§ **Task statement**
According to the blog post on planning a wargaming room, which brand of workshop stools does the writer recommend, and from which store?

§ **Selected extract**
>>>>

Thursday, January 28, 2010

Help with Planning a Wargaming Room

I'm planning on redoing my wargaming space, which you can see a picture of to the left.  The total space I've been allocated by executive management is roughly 12' by 20' and it also has a 4' by 20' closet (just to the right of the photo).  The closet is crammed full of sh.., oops I mean "stuff", that can be cleaned out and used for game related storage.

What I'd like to have in the room are the following:

(1) 4'x8' Game / Project Table w/ 4 stools
(2) A small painting station
(3) a few glass display cabinets for mini's
(4) a flat screen TV for game day appropriate entertainment
(5) book cases

By the way, I recommend Craftsman brand workshop stools from Sears - they are very comfortable, high quality and a good value.

I'd like to do this as cheaply as possible but I do have a directive from the top that my space can't look cheap.

Here's where you come in - I'd like to get suggestions or links to other game rooms that can be used as inspiration, especially efficient and small painting spaces.  Please be aware that I will either take personal credit for any ideas my wife likes or disavow any involvement and throw you under the bus in one fluid motion at the merest hint of any disapproval.  Any readers who are married will understand this behavior is a normal survival strategy and isn't meant to be anything personal.

<<<<

§ **Material supplied**
>>>>

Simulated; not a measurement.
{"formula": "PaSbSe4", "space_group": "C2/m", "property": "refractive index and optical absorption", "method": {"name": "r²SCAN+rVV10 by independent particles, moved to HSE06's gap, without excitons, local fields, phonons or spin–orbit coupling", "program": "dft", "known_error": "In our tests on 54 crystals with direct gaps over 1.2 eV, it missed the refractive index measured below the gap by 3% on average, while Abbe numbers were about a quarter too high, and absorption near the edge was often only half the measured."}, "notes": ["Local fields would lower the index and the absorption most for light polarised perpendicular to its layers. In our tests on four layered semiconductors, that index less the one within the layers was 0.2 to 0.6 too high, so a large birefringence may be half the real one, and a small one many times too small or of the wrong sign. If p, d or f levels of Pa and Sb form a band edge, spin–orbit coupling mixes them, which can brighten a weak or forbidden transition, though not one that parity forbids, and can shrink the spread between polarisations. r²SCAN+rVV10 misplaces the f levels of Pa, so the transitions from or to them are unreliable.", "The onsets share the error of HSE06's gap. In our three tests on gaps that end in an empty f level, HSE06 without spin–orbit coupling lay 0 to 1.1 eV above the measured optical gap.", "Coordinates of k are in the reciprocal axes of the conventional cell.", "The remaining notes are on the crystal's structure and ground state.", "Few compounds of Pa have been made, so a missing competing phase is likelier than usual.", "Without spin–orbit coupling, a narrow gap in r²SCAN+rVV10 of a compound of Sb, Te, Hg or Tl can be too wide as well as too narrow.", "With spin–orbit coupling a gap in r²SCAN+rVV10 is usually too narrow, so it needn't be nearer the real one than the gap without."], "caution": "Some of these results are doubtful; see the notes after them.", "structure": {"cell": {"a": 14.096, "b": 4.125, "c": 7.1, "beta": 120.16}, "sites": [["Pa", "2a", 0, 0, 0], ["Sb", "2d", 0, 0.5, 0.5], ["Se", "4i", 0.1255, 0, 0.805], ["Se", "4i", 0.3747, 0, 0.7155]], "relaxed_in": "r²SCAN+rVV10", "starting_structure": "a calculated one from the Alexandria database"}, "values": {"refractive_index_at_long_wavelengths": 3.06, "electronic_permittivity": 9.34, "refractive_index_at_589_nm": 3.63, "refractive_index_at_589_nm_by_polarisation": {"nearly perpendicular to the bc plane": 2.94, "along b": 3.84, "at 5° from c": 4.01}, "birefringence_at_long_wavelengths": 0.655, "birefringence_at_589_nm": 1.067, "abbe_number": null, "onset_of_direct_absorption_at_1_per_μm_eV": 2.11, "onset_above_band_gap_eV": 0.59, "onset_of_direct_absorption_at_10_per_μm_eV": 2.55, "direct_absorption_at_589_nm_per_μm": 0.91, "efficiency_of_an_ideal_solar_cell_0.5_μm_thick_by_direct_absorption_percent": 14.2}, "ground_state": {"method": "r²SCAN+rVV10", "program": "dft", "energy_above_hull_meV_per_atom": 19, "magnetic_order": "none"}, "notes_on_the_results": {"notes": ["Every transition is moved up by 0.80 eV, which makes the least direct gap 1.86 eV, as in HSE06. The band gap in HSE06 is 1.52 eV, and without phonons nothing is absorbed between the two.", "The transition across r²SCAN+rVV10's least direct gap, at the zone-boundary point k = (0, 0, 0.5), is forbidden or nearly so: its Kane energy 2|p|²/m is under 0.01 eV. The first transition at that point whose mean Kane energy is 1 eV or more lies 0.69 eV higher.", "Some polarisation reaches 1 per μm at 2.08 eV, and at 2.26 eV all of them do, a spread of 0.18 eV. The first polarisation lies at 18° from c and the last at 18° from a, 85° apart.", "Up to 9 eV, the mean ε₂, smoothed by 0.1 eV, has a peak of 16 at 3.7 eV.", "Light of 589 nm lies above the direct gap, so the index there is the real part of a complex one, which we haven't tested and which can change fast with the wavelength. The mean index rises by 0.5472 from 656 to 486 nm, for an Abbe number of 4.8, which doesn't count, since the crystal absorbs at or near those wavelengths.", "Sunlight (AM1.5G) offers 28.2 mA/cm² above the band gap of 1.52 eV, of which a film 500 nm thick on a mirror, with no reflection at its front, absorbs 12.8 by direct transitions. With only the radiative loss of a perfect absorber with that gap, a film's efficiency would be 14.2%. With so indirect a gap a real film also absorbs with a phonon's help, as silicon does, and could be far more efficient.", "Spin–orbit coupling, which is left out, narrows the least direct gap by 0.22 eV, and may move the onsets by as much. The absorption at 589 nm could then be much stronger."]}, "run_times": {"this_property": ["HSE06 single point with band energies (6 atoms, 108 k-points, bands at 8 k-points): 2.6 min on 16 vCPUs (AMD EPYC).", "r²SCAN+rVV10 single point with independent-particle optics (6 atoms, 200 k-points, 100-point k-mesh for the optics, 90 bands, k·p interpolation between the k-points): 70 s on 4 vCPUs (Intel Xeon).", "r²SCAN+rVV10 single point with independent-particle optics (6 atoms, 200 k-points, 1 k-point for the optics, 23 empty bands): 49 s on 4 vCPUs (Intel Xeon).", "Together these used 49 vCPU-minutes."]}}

<<<<
>>>>

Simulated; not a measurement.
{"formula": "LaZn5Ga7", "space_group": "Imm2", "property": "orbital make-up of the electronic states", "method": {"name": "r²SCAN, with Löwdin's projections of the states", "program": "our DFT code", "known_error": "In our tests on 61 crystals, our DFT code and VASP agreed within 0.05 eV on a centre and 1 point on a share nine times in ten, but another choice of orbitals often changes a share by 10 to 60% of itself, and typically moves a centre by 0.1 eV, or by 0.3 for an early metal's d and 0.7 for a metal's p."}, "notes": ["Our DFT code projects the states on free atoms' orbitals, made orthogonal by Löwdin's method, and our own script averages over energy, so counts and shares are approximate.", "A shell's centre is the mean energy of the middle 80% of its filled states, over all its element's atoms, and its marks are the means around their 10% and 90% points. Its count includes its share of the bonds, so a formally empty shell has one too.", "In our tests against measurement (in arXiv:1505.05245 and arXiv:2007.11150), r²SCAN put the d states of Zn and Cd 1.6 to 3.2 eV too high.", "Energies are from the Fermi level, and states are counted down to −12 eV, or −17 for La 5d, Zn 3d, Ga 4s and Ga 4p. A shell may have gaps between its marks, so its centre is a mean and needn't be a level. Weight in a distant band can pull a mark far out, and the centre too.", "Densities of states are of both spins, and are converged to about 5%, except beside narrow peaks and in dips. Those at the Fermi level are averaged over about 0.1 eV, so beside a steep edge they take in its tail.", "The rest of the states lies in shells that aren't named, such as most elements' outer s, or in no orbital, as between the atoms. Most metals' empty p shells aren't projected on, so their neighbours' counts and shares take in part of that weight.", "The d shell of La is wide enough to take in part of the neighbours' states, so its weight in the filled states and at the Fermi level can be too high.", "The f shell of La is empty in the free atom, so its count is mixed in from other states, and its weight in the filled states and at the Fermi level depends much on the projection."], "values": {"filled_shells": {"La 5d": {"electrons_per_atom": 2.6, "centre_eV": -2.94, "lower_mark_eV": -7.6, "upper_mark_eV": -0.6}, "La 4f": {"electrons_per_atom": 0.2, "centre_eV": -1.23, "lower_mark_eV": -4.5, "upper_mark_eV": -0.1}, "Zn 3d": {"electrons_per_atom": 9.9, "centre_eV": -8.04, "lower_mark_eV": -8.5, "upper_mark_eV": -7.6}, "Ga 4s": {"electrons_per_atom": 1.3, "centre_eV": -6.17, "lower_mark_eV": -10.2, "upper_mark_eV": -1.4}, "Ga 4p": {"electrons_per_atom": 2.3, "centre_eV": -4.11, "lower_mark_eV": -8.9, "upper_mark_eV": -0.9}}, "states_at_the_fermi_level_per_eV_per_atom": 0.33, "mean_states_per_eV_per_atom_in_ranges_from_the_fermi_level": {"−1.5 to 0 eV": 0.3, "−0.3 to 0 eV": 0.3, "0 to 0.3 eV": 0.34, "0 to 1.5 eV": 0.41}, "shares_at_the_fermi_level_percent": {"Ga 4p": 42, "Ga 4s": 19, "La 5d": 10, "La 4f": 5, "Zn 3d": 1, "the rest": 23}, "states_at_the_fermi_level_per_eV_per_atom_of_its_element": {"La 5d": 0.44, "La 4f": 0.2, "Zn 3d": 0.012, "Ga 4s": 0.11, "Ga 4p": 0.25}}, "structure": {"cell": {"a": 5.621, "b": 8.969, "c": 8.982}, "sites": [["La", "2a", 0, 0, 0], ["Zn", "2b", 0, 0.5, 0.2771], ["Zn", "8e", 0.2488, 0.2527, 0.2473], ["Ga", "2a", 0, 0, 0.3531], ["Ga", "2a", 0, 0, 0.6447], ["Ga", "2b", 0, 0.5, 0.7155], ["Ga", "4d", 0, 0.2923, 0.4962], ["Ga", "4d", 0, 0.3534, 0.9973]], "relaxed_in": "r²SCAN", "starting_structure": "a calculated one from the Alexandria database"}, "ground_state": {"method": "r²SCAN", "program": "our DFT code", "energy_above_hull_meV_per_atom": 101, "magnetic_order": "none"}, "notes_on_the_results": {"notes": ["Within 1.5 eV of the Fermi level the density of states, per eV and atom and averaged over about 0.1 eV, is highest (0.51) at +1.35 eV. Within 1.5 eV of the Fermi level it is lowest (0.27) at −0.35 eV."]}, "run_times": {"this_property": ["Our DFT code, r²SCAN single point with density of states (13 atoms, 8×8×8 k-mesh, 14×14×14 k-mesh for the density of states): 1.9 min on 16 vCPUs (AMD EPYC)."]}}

<<<<

§ **Solved problem**
Craftsman brand workshop stools from Sears.